The Last Straw: How the Nuisance Provision Can Help Your Clients Deal with Residents’ Extreme Behaviors

community association Aug 12, 2021

This article first appeared in Community Association Insider. 

It’s one thing when a tenant occasionally doesn’t clean up after his dog. It’s another, says Scott Weiss, of counsel for the Nashville, Tenn., law firm Ortale Kelley, “when you have repetitive violations of the governing documents, drug dealing, loud parties, or damage to common elements or other owners’ property.”

Extreme circumstances call for extreme measures. Here are some options for your boards to resolve, and perhaps preempt, such situations.

Turning Out Tenants

The natural step when a tenant is out of control is to reach out to the owner of the unit, but that’s not always effective. “Oftentimes, an owner will say ‘I have no control over my tenant,’” says Kelly Richardson, a partner in the law firm Richardson Ober De Nichilo in Pasadena, Calif.

Fortunately, most associations have provisions in their governing documents that prohibit nuisances. And, if they’re smart about their leasing restrictions, Weiss says they can use the nuisance provision to address tenant behaviors that are over the top.

“The ideal thing — and I do a lot of this — is to adopt a leasing amendment in the governing documents,” he says.

“The amendment should include a provision that makes all leases subject to the governing documents so tenants and occupants must comply with them.” This would extend the nuisance provision, among others, to troublesome tenants.

Weiss emphasizes that it’s important to also include an enforcement section. “Without it, the leasing restriction is just a piece of a paper,” he says. “The board should discuss enforcement options that may be included with the attorney who prepares the amendment.

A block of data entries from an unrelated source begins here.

B 4.261 10.78 6.056
B 10.887 10.78 6.054
B 2.004 9.674 6.193
B 8.631 9.673 6.189
N 3.769 7.28 6.3
N 10.395 7.28 6.295
B 0.025 7.993 6.345
B 6.651 7.993 6.345
B 0.025 11.354 6.345
B 6.651 11.354 6.344
N 3.769 12.067 6.297
N 10.395 12.067 6.297
N 1.435 8.314 6.355
N 8.061 8.314 6.351
N 1.435 11.033 6.354
N 8.061 11.033 6.352
B 2.344 7.156 6.455
B 8.97 7.156 6.451
B 2.344 12.191 6.453
B 8.97 12.191 6.452
B 4.744 6.274 6.586
B 11.37 6.274 6.586
N 6.157 6.62 6.552
N 12.782 6.62 6.552
N 6.157 12.728 6.551
N 12.782 12.727 6.552
B 4.745 13.074 6.583
B 11.37 13.073 6.586
B 0.461 5.549 6.812
B 7.09 5.55 6.81
N 1.873 5.825 6.753
N 8.501 5.825 6.75
N 1.874 13.522 6.751
N 8.501 13.522 6.75
B 0.461 13.798 6.811
B 7.089 13.797 6.809
N 4.264 4.961 6.922
N 10.888 4.963 6.925
N 4.264 14.387 6.918
N 10.888 14.384 6.924
B 2.827 4.761 6.995
B 9.454 4.761 6.998
B 2.827 14.587 6.99
B 9.454 14.586 6.997
N 6.622 4.212 7.115
N 13.243 4.213 7.118
N 6.622 15.136 7.112
N 13.243 15.135 7.116
B 5.218 3.902 7.174
B 11.837 3.9 7.177
B 5.218 15.445 7.171
B 11.837 15.447 7.175
N 2.347 3.454 7.35
N 2.347 15.894 7.345
B 0.92 3.158 7.411
B 7.557 3.159 7.404
N 8.975 3.455 7.361
N 8.975 15.892 7.358
B 0.92 16.19 7.406
B 7.557 16.189 7.403
N 4.758 2.562 7.476
N 11.371 2.564 7.48
N 4.758 16.786 7.473
N 11.371 16.784 7.478
B 3.328 2.432 7.601
B 9.946 2.43 7.646
B 3.328 16.916 7.596
B 9.946 16.917 7.643
B 5.674 1.423 7.664
B 12.279 1.423 7.673
N 0.429 1.816 7.718
N 7.076 1.807 7.701
N 0.429 17.532 7.715
N 7.076 17.541 7.701
B 5.673 17.924 7.663
B 12.279 17.925 7.671
N 5.137 0.008 7.805
N 11.736 0.008 7.803
B 3.7 0.009 8.014
B 10.297 0.008 8.025
B 1.418 0.823 8.004
B 8.069 0.839 8.02
N 2.843 1.171 8.001
N 2.843 18.177 7.995
B 1.418 18.524 8.002
B 8.069 18.508 8.019
N 9.465 1.185 8.081
N 9.465 18.162 8.079

O 8.948 11.296 26.872
O 10.916 13.988 26.922
O 5.795 4.699 27.02
O 7.035 7.026 27.14
O 2.48 8.61 27.17
O 6.374 11.265 27.248
O 3.759 11.419 27.167
O 4.358 6.792 27.271
O 3.628 3.306 27.565
O 5.915 2.119 27.723
O 8.481 2.42 27.814
O 10.93 3.168 27.794
O 10.642 9.368 27.781
Si 7.307 1.343 27.933
O 1.553 1.761 27.896
Si 9.414 3.723 27.879
Si -0.049 1.666 28.016
Si 3.764 8.089 28.005
O 4.913 9.218 28.031
Si 5.027 10.828 27.983
O 9.474 7.047 28.067
Si 10.915 7.778 28.052
Si 9.319 10.271 28.062
O 8.077 9.236 28.237
Si 7.976 7.623 28.269
Si 2.681 2.621 28.663
O 9.221 4.453 29.32
O 9.481 11.111 29.433
O 7.322 14.029 29.415
O 11.076 1.08 29.464
O 0.018 7.597 29.515
O 3.355 7.694 29.508
O 5.072 11.363 29.5
O 3.508 1.566 29.591
O 1.982 3.8 29.557
H 1.654 10.98 29.626
H 5.25 4.356 29.738
O 7.286 7.209 29.656

A periodic cell (FH6O85Si182, charge +1), relaxed in HSE06:
274
Lattice="11.5491 0 0 0 13.3358 0 -0.2515 0.7446 30.4363" pbc="T T T"
Si 7.605 0.195 0.647
Si 9.541 3.607 0.554
Si 11.442 0.27 0.689
Si 1.955 3.439 0.746
Si 0.025 6.885 0.723
Si 3.753 6.918 0.729
Si 9.586 10.243 0.661
Si 1.851 10.262 0.723
Si 5.603 10.322 0.684
Si 3.776 0.377 0.782
Si 5.673 3.584 0.825
Si 7.617 6.839 0.844
Si 7.587 9.153 1.339
Si 7.646 2.452 1.397
Si 11.456 2.494 1.439
Si 1.848 12.505 1.433
Si 1.893 5.706 1.476
Si 9.608 5.789 1.479
Si 3.751 9.137 1.515
Si 11.491 9.12 1.479
Si 5.67 12.51 1.499
Si 9.539 12.454 1.452
Si 5.659 5.803 1.573
Si 3.819 2.486 1.753
Si 7.613 9.137 3.738
Si 7.645 2.455 3.782
Si 11.47 2.475 3.813
Si 1.872 5.757 3.838
Si 9.586 5.785 3.833
Si 11.478 9.119 3.827
Si 9.546 12.442 3.8
Si 1.847 12.479 3.803
Si 5.689 12.479 3.849
Si 5.683 5.803 3.903
Si 3.774 9.134 3.859
Si 3.79 2.467 4.04
Si 1.822 1.343 4.649
Si 9.553 1.326 4.568
Si 7.641 4.683 4.594
Si 11.488 4.679 4.641
Si 1.849 7.995 4.603
Si 5.711 8.038 4.623
Si 9.532 8.025 4.579
Si 7.616 11.338 4.584
Si 11.476 11.348 4.59
Si 3.759 11.365 4.624
Si 5.742 1.347 4.663
Si 3.776 4.701 4.714
Si 9.554 1.283 6.916
Si 7.624 11.329 6.944
Si 11.477 11.339 6.947
Si 1.835 1.335 7.002
Si 5.726 1.338 7.003
Si -0.051 4.682 6.993
Si 3.781 4.696 7.037
Si 7.629 4.687 6.958
Si 1.857 8.003 6.957
Si 5.711 8.03 6.979
Si 9.544 8.034 6.95
Si 3.768 11.356 6.982
Si 9.554 3.517 7.64
Si 11.465 6.922 7.748
Si 1.84 10.226 7.744
Si 3.779 0.243 7.779
Si 7.63 0.199 7.753
Si 11.467 0.206 7.77
Si 1.855 3.562 7.776
Si 5.72 3.57 7.751
Si 3.782 6.919 7.773
Si 7.637 6.919 7.766
Si 5.697 10.249 7.765
Si 9.552 10.248 7.757
Si 9.553 3.064 9.912
Si 3.78 0.282 10.143
Si 1.851 3.581 10.115
Si 5.748 3.592 10.088
Si 3.783 6.897 10.117
Si 0.013 7.027 10.107
Si 7.558 7.044 10.131
Si 1.867 10.246 10.098
Si 5.661 10.262 10.122
Si 9.558 10.263 10.123
Si -0.07 13.482 10.126
Si 7.593 13.458 10.101
F 9.494 4.659 10.632
Si 7.573 2.315 10.878
Si -0.014 2.354 10.883
Si 3.811 2.529 10.891
Si 1.86 5.798 10.928
Si 5.706 5.798 10.928
Si 3.763 9.115 10.889
Si 7.606 9.241 10.94
Si 1.88 12.44 10.893
Si 5.66 12.447 10.945
Si -0.06 9.211 10.969
Si 9.526 12.454 10.971
Si 9.567 6.35 11.078
Si -0.097 2.497 13.223
Si 7.683 2.471 13.224
Si 3.822 2.563 13.235
Si 3.762 9.17 13.226
Si 1.836 12.465 13.236
Si 1.887 5.835 13.283
Si 5.687 5.816 13.281
Si -0.088 9.165 13.348
Si 7.63 9.202 13.303
Si 5.703 12.505 13.308
Si 9.503 12.488 13.343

States have different remedies that may be used for the enforcement of leasing violations.”

One option, for example, might be a lawsuit against the owner and the tenant to terminate the lease and entitle the association to file a writ to have the sheriff remove tenants who refuse to leave voluntarily.

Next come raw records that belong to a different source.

Relaxed structures from a DFT study of an O vacancy near the interface of amorphous Al2O3 on amorphous In3GaZn2O8

They can include metastable forms and reference structures, such as a clean host or a free molecule. Learned potentials proposed many of the starting structures, and made any amorphous part.

A periodic cell (Al52Ga10In30O157Zn20, charge +1, net moment 1 μB), relaxed in HSE06:
269
Lattice="11 0 0 0 11 0 0 0 26.1985" pbc="T T T"
O 10.531 4.81 0.043
O 0.333 10.085 0.187
In 8.591 3.707 0.285
O 7.513 9.387 0.291
Zn 6.934 0.201 0.707
Zn 3.635 0.427 0.719
O 5.578 7.045 0.684
In 3.281 3.899 0.995
In 3.498 7.669 1.023
O 1.338 7.74 1.067
In 9.394 9.084 1.069
O 5.568 3.613 1.215
Ga 6.278 5.448 1.389
Zn 0.34 2.575 1.477
O 8.078 5.246 1.529
In 0.13 6.116 1.495
O 9.46 2.529 1.745
O 3.323 9.766 1.708
Zn 1.384 9.833 1.89
O 3.446 1.986 1.987
O 1.315 4.19 2.132
O 9.632 7.425 2.347
O 5.983 0.131 2.416
O 0.957 0.878 2.528
O 8.951 10.5 2.582
In 5.604 2.124 2.691
O 3.841 7.362 3
O 6.238 5.816 3.263
Ga 10.443 0.14 3.426
Zn 8.474 5.737 3.35
Ga 2.459 1.538 3.516
Zn 9.061 2.676 3.582
In 4.232 9.431 3.609
O 0.355 9.481 3.624
O 0.659 6.506 3.651
Zn 4.592 5.106 3.913
O 7.334 1.957 3.962
Ga 10.33 7.812 4.079
O 4.835 3.235 4.174
In 7.312 10.722 4.19
O 9.676 4.407 4.311
In 0.879 4.475 4.269
Zn 2.441 7.041 4.281
O 6.094 9.019 4.327
O 3.375 0.22 4.406
O 10.141 1.374 4.704
O 1.789 2.618 4.843
O 2.946 5.24 4.82
O 8.616 7.218 4.83
In 6.528 7.093 4.939
O 2.949 8.638 5.278
Zn 1.258 9.552 5.42
In 6.274 2.786 5.658
O 8.738 10.132 5.713
O 7.056 4.924 5.843
O 10.887 8.104 5.882
O 6.255 0.519 5.977
Zn 4.258 0.57 6.101
Zn 1.042 1.693 6.431
In 9.21 4.411 6.377
O 0.805 4.871 6.38
O 5.101 6.803 6.369
In 2.839 4.056 6.537
In 9.272 0.94 6.601
O 4.38 2.482 6.64
O 7.977 2.691 6.861
In 8.99 8.319 6.862
O 0.841 10.749 6.879
Zn 0.483 6.601 7.046
O 10.453 2.597 7.221
In 3.88 8.227 7.162
Zn 5.875 5.303 7.357
O 9.495 6.147 7.565
O 4.316 10.261 7.614
O 7.173 8.593 7.834
O 2.045 2.592 7.882
O 1.815 7.827 7.877
In 6.49 10.683 7.938
O 4.106 4.694 8.177
Ga 0.895 9.503 8.237
O 8.42 0.467 8.473
In 3.997 2.445 8.72
O 10.183 8.948 8.71
O 5.932 1.605 8.954
In 7.702 2.702 8.954
O 6.808 4.741 8.998
In 0.321 2.972 9.132
Zn 8.639 5.521 9.246
O 4.387 7.979 9.233
O 9.389 3.754 9.769
Zn 2.225 7.527 9.843
In 6.549 8.051 9.768
O 1.84 9.625 9.82
In 4.02 10.038 9.859
O 10.923 1.102 10.007
O 3.381 0.984 10.064
In 4.746 5.194 10.114
O 6.162 10.074 10.085
Ga 10.114 8.014 10.332
In 9.185 0.106 10.36
O 1.74 3.769 10.416
O 8.476 7.138 10.356
Zn 1.576 0.414 10.63
O 4.558 3.234 10.724
O 0.491 6.896 10.653
Zn 5.834 1.586 10.949
O 7.897 1.673 10.97
O 3.156 6.332 11.076
O 5.965 6.513 11.136
O 9.805 9.476 11.512
Ga 2.921 2.827 11.586
In 1.357 5.333 11.871
In 9.079 3.025 11.984
O 3.712 9.531 12.019
Zn 7.783 6.461 12.156
O 2.007 1.366 12.264
In 4.452 7.485 12.306
O 10.766 4.001 12.454
O 7.861 4.604 12.647
O 5.294 1.198 12.731
O 6.187 8.533 12.77
O 2.869 4.15 12.852
Zn 5.468 10.314 12.887
O 9.973 1.364 13.242
Ga 9.89 8.96 13.316
O 8.66 7.591 13.506
Ga 0.786 1.446 13.589
O 0.593 8.393 13.739
In 2.432 9.448 13.66
O 0.841 5.688 14.011
O 3.369 7.535 14.017
Ga 5.884 2.043 14.22
Al 10.912 4.24 14.177
O 5.642 3.881 14.286
Al 7.465 4.245 14.325
O 7.703 2.434 14.408
Zn 3.808 4.473 14.403
In 7.101 8.509 14.626
O 1.327 10.974 14.552
O 0.892 2.887 14.717
O 6.352 10.471 14.708
O 9.395 9.944 14.824
Al 0.713 7.104 14.957
O 9.401 4.508 15.059
In 9.112 1.084 15.199
O 7.24 5.722 15.388
O 3.028 9.398 15.725
O 5.246 1.588 15.943
O 4.014 5.786 15.921
O 10.169 7.278 15.862
Al 3.601 7.646 15.864
Al 8.936 5.993 15.972
O 5.584 7.699 15.964
O 1.883 6.891 16.222
Al 6.135 0.081 16.322
O 2.985 3.541 16.261
Al 9.735 8.985 16.316
Al 1.79 10.548 16.265
Al 5.725 5.881 16.422
Al 1.186 2.658 16.477
O 8.048 8.489 16.631
O 10.347 2.088 16.651
Al 2.343 5.205 16.7
O 7.82 0.426 16.795
O 2.006 1.167 16.881
Al 4.517 2.892 16.948
O 0.252 9.754 16.934
O 0.623 4.328 17.014
O 5.702 4.207 17.24
Al 9.75 3.605 17.375
O 5.468 9.867 17.407
O 8.869 5.193 17.549
Al 6.503 8.297 17.502
O 8.015 2.919 17.81
O 3.808 7.779 17.86
O 6.594 6.438 17.973
Al 7.24 4.488 18.113
O 2.549 10.294 18.212
Al 7.9 1.269 18.343
Al 4.04 9.433 18.334
O 4.16 2.051 18.43
O 2.508 5.325 18.45
Al 2.501 1.165 18.71
Al 0.793 9.667 18.674
O 1.401 2.61 18.827
Al 2.65 6.994 18.933
Al 1.069 4.401 19.089
O 1.28 8.043 19.141
O 6.441 0.655 19.15
O 10.175 3.527 19.165
O 6.795 8.583 19.25
O 10.11 9.14 19.27
O 9.303 0.935 19.371
O 0.008 5.795 19.432
O 0.754 0.249 19.578
Al 10.862 1.898 19.562
Al 7.186 6.853 19.691
Al 5.026 1.589 19.932
O 7.465 4.784 19.864
Al 9.409 5.076 19.935
Al 10.628 7.482 19.895
O 8.895 6.841 20.039
O 4.495 9.416 20.122
Al 6.345 10.049 20.27
Al 9.444 10.404 20.264
O 3.323 0.925 20.389
O 3.373 6.841 20.531
O 5.876 6.453 20.837
O 5.821 2.903 20.916
O 1.78 4.379 20.922
O 7.93 10.263 21.064
Al 4.782 7.832 21.247
O 0.41 1.958 21.301
Al 6.068 4.7 21.273
O 5.534 0.42 21.369
Al 0.918 0.237 21.488
Al 3.767 10.538 21.474
O 9.84 4.608 21.604
Al 2.892 5.569 21.64
O 0.131 7.475 21.598
O 2.056 9.875 21.556
O 10.374 10.443 21.738
O 6.108 8.85 21.961
Al 1.336 3.161 22.116
Al 6.418 1.756 22.236
O 4.314 4.656 22.206
Al 1.665 8.205 22.37
Al 0.07 5.806 22.503
O 8.081 2.246 22.605
O 3.603 8.291 22.563
Al 7.495 9.624 22.644
O 7.139 4.872 22.736
Al 8.723 4.022 22.843
O 1.85 6.375 22.813
O 2.741 2.456 22.999
O 3.969 10.945 23.296
O 0.999 0.469 23.419
O 0.694 4.155 23.401
Al 10.356 9.993 23.415
Al 4.109 3.455 23.491
O 8.894 8.905 23.451
O 7.003 0.091 23.629
O 5.553 2.431 23.644
O 9.754 5.948 23.676
O 0.691 8.854 23.835
Al 2.635 0.9 23.869
Al 8.447 1.486 24.236
Al 6.548 5.686 24.227
O 5.028 6.459 24.162
Al 4.127 7.908 24.171
O 9.291 3.25 24.407
Al 9.19 7.39 24.387
Al 5.376 10.824 24.374
O 9.773 0.313 24.537
Al 10.933 3.772 24.9
O 7.528 7.047 24.876
O 5.327 9.102 24.883
Al 0.506 0.6 25.291
O 4.045 3.489 25.267
O 2.781 8.068 25.29
O 6.755 4.394 25.397
O 2.335 0.587 25.532
Al 5.801 2.788 25.507
Al 0.958 8.456 25.582
O 0.441 2.31 25.738
O 5.224 0.858 25.821
O 7.503 1.868 25.769
O 10.208 7.817 25.757
Al 6.499 8.132 25.82

A periodic cell (Al52Ga10In30O157Zn20), relaxed in HSE06:
269
Lattice="11 0 0 0 11 0 0 0 26.1985" pbc="T T T"
O 10.545 4.793 0.031
In 8.556 3.695 0.237
O 0.315 10.05 0.206
O 7.473 9.386 0.306
Zn 6.909 0.223 0.736
O 5.541 7.031 0.658
Zn 3.61 0.429 0.76
In 3.36 4.121 0.945
In 3.426 7.441 1.046
O 1.279 7.689 1.099
In 9.361 9.064 1.068
O 5.685 3.525 1.179
O 8.07 5.342 1.333
Ga 6.258 5.407 1.306
Zn 0.278 2.599 1.482
In 0.102 6.037 1.579
O 9.374 2.461 1.666
O 3.303 9.683 1.704
Zn 1.37 9.776 1.9
O 3.407 2.058 1.981
O 1.025 4.188 2.318
O 5.935 0.181 2.437
O 9.578 7.427 2.389
O 0.942 0.871 2.522
O 8.912 10.504 2.559
In 5.464 2.182 2.761
O 3.822 7.25 3.068
O 6.27 5.822 3.188
Zn 8.408 5.835 3.163
Ga 10.402 0.171 3.397
Ga 2.417 1.561 3.494
Zn 8.972 2.748 3.486
In 4.241 9.434 3.559
O 0.305 9.501 3.627
Zn 4.39 5.289 3.687
O 0.6 6.557 3.74
O 7.246 2.031 3.936
Ga 10.272 7.837 4.134
O 4.782 3.463 4.232
O 9.486 4.504 4.151
In 7.297 10.751 4.151
O 3.478 0.294 4.338
Zn 2.348 7.101 4.338
O 6.096 9.025 4.29
In 0.72 4.464 4.364
O 10.056 1.464 4.602
O 1.813 2.6 4.899
O 2.782 5.297 4.917
In 6.487 7.08 4.884
O 8.597 7.213 4.929
O 2.982 8.689 5.255
Zn 1.252 9.549 5.378
In 6.35 2.902 5.636
O 8.791 10.16 5.637
O 6.955 5.037 5.836
O 10.876 8.167 5.936
Zn 4.363 0.536 6.043
O 6.381 0.558 5.99
In 9.056 4.838 6.209
In 3.12 3.89 6.304
O 0.225 4.85 6.361
O 5.128 6.909 6.406
In 9.199 1.024 6.489
Zn 1.186 1.6 6.522
O 4.547 2.412 6.652
O 8.136 2.907 6.793
In 8.956 8.431 6.9
O 1.167 10.675 6.897
Zn 0.419 6.604 7.061
In 3.874 8.29 7.173
O 10.609 2.109 7.444
Zn 5.873 5.417 7.411
O 9.383 6.401 7.65
O 4.353 10.312 7.614
O 2.151 2.777 7.795
O 1.811 7.775 7.889
O 7.182 8.713 7.946
In 6.477 10.754 7.987
O 4.179 4.687 8.163
Ga 0.948 9.473 8.237
O 8.403 0.532 8.415
In 4.037 2.505 8.735
O 10.2 9.112 8.794
In 7.796 2.746 8.889
O 5.981 1.684 8.955
O 6.851 4.775 9.004
In 0.388 2.98 9.12
Zn 8.656 5.579 9.278
O 4.375 8.053 9.265
O 9.46 3.821 9.722
Zn 2.28 7.52 9.848
O 1.85 9.636 9.846
In 6.559 8.137 9.861
In 3.999 10.104 9.886
O 3.306 1.045 10.024
In 4.815 5.176 10.123
In 9.261 0.08 10.231
O 6.122 10.165 10.17
O 10.903 1.262 10.299
O 1.808 3.746 10.412
O 8.5 7.195 10.407
Ga 10.152 8.045 10.357
O 0.526 6.908 10.646
Zn 1.547 0.412 10.683
O 4.617 3.229 10.755
O 7.977 1.672 10.91
Zn 5.963 1.621 10.954
O 3.202 6.313 11.077
O 5.996 6.524 11.147
O 9.838 9.505 11.53
Ga 2.972 2.783 11.588
In 9.197 2.984 11.902
In 1.41 5.318 11.856
O 3.717 9.541 12.036
Zn 7.837 6.419 12.159
O 2.088 1.324 12.325
In 4.468 7.493 12.306
O 10.828 4.006 12.436
O 7.925 4.551 12.611
O 5.338 1.214 12.713
O 6.21 8.548 12.739
Zn 5.498 10.33 12.848
O 2.892 4.119 12.854
O 10.009 1.404 13.299
Ga 9.903 8.965 13.318
O 8.675 7.585 13.512
Ga 0.825 1.442 13.611
O 0.605 8.39 13.748
In 2.445 9.452 13.674
O 0.874 5.681 14.007
O 3.387 7.532 14.017
Ga 5.895 2.045 14.223
Al 10.945 4.231 14.161
O 5.668 3.886 14.257
Al 7.507 4.22 14.293
Zn 3.83 4.466 14.395
O 7.703 2.419 14.457
In 7.109 8.506 14.611
O 1.327 10.959 14.579
O 0.925 2.891 14.732
O 6.347 10.456 14.703
O 9.402 9.937 14.829
O 9.425 4.505 15.021
Al 0.727 7.093 14.956
In 9.127 1.08 15.212
O 7.26 5.702 15.361
O 3.034 9.38 15.739
O 5.243 1.573 15.938
O 4.027 5.768 15.917
Al 8.953 5.971 15.95
O 10.182 7.262 15.862
Al 3.612 7.629 15.865
O 5.596 7.678 15.951
O 1.895 6.874 16.223
Al 6.139 0.066 16.317
O 2.995 3.527 16.278
Al 9.741 8.968 16.314
Al 1.795 10.528 16.285
Al 5.746 5.855 16.398
Al 1.2 2.648 16.491
O 8.054 8.476 16.624
O 10.365 2.075 16.664
Al 2.355 5.189 16.706
O 7.823 0.406 16.797
O 2.014 1.151 16.893
O 0.253 9.735 16.947
Al 4.523 2.87 16.955
O 0.632 4.314 17.033
O 5.716 4.183 17.224
Al 9.763 3.582 17.392
O 5.468 9.846 17.398
O 8.876 5.165 17.524
Al 6.509 8.276 17.491
O 8.026 2.893 17.82
O 3.816 7.755 17.863
O 6.605 6.414 17.955
Al 7.251 4.465 18.1
O 2.551 10.27 18.216
Al 7.9 1.242 18.348
Al 4.045 9.412 18.333
O 4.166 2.03 18.435
O 2.517 5.309 18.458
Al 2.503 1.145 18.722
Al 0.795 9.647 18.688
O 1.405 2.592 18.837
Al 2.658 6.976 18.943
O 6.442 0.623 19.147
Al 1.075 4.385 19.096
O 1.282 8.02 19.145
O 10.177 3.507 19.177
O 6.793 8.556 19.239
O 10.114 9.119 19.284
O 9.305 0.912 19.376
O 0.007 5.774 19.435
O 0.756 0.232 19.586
Al 10.865 1.877 19.571
Al 7.182 6.824 19.682
O 7.469 4.764 19.85
Al 5.031 1.555 19.934
Al 9.41 5.055 19.946
Al 10.627 7.46 19.901
O 8.892 6.819 20.036
O 4.488 9.385 20.122
Al 6.339 10.011 20.271
Al 9.443 10.382 20.274
O 3.326 0.897 20.39
O 3.366 6.816 20.545
O 5.865 6.42 20.819
O 5.836 2.866 20.906
O 1.776 4.356 20.927
O 7.925 10.234 21.061
O 0.405 1.939 21.309
Al 6.062 4.665 21.26
Al 4.775 7.799 21.262
O 5.531 0.381 21.362
Al 0.911 0.219 21.51
Al 3.758 10.507 21.481
O 9.841 4.586 21.609
O 0.124 7.452 21.605
O 2.042 9.851 21.552
Al 2.89 5.539 21.653
O 10.367 10.425 21.75
O 6.111 8.812 21.944
Al 1.33 3.141 22.126
Al 6.427 1.709 22.233
O 4.314 4.61 22.188
Al 1.658 8.185 22.381
Al 0.061 5.785 22.519
O 8.085 2.22 22.596
O 3.591 8.286 22.571
Al 7.485 9.593 22.643
O 7.135 4.857 22.711
Al 8.716 4.005 22.847
O 1.845 6.353 22.817
O 2.732 2.43 23.001
O 3.956 10.929 23.293
O 0.997 0.447 23.426
O 0.688 4.139 23.407
O 8.885 8.878 23.442
Al 10.347 9.96 23.426
Al 4.122 3.409 23.484
O 6.991 0.059 23.612
O 5.549 2.367 23.625
O 9.724 5.93 23.67
O 0.684 8.827 23.847
Al 2.629 0.882 23.89
O 4.989 6.437 24.11
Al 8.449 1.459 24.229
Al 6.516 5.679 24.192
Al 4.092 7.888 24.19
O 9.298 3.223 24.395
Al 9.155 7.366 24.392
Al 5.364 10.811 24.377
O 9.769 0.28 24.541
O 7.481 7.052 24.847
Al 10.941 3.739 24.913
O 5.303 9.084 24.864
O 4.061 3.448 25.245
Al 0.5 0.564 25.313
O 6.721 4.373 25.334
O 2.745 8.004 25.315
O 2.326 0.532 25.546
Al 5.791 2.75 25.511
Al 0.931 8.411 25.603
O 7.487 1.837 25.727
O 0.435 2.274 25.747
O 5.201 0.824 25.831
O 10.166 7.813 25.753
Al 6.467 8.133 25.823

Weiss makes clear that these aren’t easy cases to win. “I’m going to need a lot of evidence of the violations. I require at least three or four written statements from owners that the behavior is a nuisance, so I can show the judge it’s not just one person with an ax to grind.”

Boards and owners might think this approach is overkill for their quiet communities, but Weiss knows from first-hand experience that serious problems can pop up in areas they might not be expected. “These are nice neighborhoods,” he says. “You drive through, you’d never know.”

Offloading Owners

What if the troublemakers aren’t tenants but owners?

“With owners, it’s more difficult,” Weiss says. “You’re asking a judge to remove not just a legal right but an ownership right.” But he’s done it. “I’ve filed suit a few times, with nuisance, based on the governing documents, as the primary cause of action.

“I had one situation where an owner was dealing drugs out of the unit, and the SWAT team was called at two in the morning. I used it another time where this woman was verbally abusive, threatened people, and threw a 2-by-4 with nails in it at the on-site manager. The police had been there and arrested her for assault on multiple occasions.”

Weiss also has gone this route in a hoarding situation. That can be tricky, though, because hoarding can implicate legal protections for disabilities.

“HOAs do have some power with regard to hoarding,” Richardson says, “but we have to be very careful that it’s not the hoarding itself that’s the issue but the hoarding to the extent that it’s bothering other people.”

Whatever the extreme scenario, Weiss says the lawsuit filing should be followed by seeking a court order to terminate ownership and allow the association to sell the unit — either by foreclosure if the association has a lien on the unit or by court order if it doesn’t.

Managers have a critical role. “As soon as the problem starts,” Weiss says, “begin building your case. Start taking photos with timestamps and obtaining written statements that are specific about dates and times and what happened. Get some guidance from the association attorney early on about what he or she will need if the case goes to court.”

This approach won’t work everywhere, though. California, for example, has different laws. “I don’t know how you can force somebody to sell their home under California law,” Richardson says.

“If you’re regularly shouting and harassing and scaring the bejesus out of your neighbors, the association may sue you for being a nuisance and may have disciplinary proceedings to fine you for being a nuisance, but we can’t ban you from the property.”

In such situations, Richardson would turn to the police. “If we’re dealing with criminal behavior, I don’t want to put my board or my manager at risk. That’s for law enforcement.”

If law enforcement doesn’t respond, though, nuisance still plays a role. “If it’s something that isn’t a priority for the police — like a college kid selling drugs or someone running an in-house massage parlor — we’d do a cease-and-desist action based on the nuisance provision.”